### What to work on
Please transcribe, word for word, the line containing "At the MACE-MPA-0" and every line after it through the end of the records below, and nothing else.

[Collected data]
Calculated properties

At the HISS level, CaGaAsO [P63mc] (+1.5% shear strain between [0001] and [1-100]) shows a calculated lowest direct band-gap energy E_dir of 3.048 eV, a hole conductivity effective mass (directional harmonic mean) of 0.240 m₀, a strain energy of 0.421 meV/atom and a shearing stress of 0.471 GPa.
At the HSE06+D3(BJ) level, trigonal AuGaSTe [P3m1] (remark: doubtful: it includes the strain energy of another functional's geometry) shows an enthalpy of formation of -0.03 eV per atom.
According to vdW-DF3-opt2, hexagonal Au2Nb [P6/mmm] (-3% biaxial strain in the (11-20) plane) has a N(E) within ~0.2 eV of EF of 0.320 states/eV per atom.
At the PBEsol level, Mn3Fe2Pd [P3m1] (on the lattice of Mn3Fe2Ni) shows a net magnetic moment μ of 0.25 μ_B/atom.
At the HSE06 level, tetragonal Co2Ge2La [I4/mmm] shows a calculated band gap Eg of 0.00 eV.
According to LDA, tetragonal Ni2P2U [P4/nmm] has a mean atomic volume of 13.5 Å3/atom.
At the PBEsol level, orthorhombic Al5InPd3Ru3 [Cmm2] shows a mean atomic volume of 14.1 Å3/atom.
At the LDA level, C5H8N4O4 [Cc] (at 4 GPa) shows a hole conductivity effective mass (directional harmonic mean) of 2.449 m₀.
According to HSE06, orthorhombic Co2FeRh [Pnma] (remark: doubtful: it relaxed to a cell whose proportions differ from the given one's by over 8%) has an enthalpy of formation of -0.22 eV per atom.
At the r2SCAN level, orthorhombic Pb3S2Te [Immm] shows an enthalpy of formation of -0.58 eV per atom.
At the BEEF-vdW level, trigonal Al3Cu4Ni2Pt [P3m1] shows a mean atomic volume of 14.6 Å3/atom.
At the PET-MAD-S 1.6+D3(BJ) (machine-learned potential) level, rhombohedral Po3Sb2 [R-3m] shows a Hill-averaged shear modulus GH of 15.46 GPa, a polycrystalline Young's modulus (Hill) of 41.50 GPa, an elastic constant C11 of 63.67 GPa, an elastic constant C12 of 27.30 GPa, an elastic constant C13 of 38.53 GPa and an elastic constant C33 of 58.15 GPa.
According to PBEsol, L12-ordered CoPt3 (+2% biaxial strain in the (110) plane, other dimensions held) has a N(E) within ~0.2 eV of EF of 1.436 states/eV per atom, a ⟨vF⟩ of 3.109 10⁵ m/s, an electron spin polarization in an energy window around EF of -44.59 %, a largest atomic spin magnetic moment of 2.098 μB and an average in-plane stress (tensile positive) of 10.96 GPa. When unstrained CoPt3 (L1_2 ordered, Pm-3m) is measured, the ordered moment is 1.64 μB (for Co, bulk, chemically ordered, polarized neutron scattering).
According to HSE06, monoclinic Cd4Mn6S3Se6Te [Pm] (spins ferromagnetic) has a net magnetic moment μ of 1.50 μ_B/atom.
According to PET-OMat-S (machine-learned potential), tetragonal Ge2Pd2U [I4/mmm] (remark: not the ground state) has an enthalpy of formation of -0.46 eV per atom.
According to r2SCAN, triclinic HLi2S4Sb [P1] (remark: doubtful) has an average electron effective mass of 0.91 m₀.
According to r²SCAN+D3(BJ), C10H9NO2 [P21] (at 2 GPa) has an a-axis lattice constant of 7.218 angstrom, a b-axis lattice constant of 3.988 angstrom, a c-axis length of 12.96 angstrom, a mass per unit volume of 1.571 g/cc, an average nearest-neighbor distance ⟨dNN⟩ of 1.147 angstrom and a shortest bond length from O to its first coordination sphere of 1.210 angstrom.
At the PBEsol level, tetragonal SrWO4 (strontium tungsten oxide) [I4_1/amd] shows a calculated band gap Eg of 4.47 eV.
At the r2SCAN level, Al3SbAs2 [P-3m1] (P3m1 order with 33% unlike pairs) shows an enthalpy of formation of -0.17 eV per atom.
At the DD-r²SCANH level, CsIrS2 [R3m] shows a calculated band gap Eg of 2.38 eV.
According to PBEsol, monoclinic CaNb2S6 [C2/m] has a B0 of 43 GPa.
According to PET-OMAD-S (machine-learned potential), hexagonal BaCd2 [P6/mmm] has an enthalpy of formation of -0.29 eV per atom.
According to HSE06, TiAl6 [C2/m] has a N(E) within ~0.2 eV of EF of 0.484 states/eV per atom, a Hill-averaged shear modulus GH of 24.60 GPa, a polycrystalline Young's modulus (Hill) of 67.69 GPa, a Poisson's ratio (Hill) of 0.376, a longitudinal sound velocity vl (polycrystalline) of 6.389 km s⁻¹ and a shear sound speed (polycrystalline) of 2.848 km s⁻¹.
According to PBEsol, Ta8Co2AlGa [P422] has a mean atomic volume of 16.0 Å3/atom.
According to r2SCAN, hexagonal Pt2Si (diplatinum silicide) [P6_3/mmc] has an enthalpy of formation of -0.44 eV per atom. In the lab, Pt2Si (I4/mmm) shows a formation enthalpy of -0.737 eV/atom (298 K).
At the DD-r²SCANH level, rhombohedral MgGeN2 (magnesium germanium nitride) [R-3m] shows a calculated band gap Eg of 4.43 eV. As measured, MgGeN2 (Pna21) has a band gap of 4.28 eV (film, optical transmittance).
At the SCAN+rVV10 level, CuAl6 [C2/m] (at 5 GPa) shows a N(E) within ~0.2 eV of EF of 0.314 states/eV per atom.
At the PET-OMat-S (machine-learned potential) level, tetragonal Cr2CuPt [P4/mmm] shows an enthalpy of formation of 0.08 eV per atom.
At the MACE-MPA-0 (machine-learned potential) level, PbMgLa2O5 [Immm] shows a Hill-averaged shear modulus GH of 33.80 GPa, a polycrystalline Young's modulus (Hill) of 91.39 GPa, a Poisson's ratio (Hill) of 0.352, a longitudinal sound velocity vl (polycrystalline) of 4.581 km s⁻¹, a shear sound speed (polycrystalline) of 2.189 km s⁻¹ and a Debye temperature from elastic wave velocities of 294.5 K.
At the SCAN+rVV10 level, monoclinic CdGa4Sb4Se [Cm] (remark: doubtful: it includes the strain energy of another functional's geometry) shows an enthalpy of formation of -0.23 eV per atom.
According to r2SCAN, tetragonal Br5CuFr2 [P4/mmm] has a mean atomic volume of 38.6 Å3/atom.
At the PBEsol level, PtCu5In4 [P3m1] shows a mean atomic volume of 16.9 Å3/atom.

### Answer space
At the MACE-MPA-0 (machine-learned potential) level, PbMgLa2O5 [Immm] shows a Hill-averaged shear modulus GH of 33.80 GPa, a polycrystalline Young's modulus (Hill) of 91.39 GPa, a Poisson's ratio (Hill) of 0.352, a longitudinal sound velocity vl (polycrystalline) of 4.581 km s⁻¹, a shear sound speed (polycrystalline) of 2.189 km s⁻¹ and a Debye temperature from elastic wave velocities of 294.5 K.
At the SCAN+rVV10 level, monoclinic CdGa4Sb4Se [Cm] (remark: doubtful: it includes the strain energy of another functional's geometry) shows an enthalpy of formation of -0.23 eV per atom.
According to r2SCAN, tetragonal Br5CuFr2 [P4/mmm] has a mean atomic volume of 38.6 Å3/atom.
At the PBEsol level, PtCu5In4 [P3m1] shows a mean atomic volume of 16.9 Å3/atom.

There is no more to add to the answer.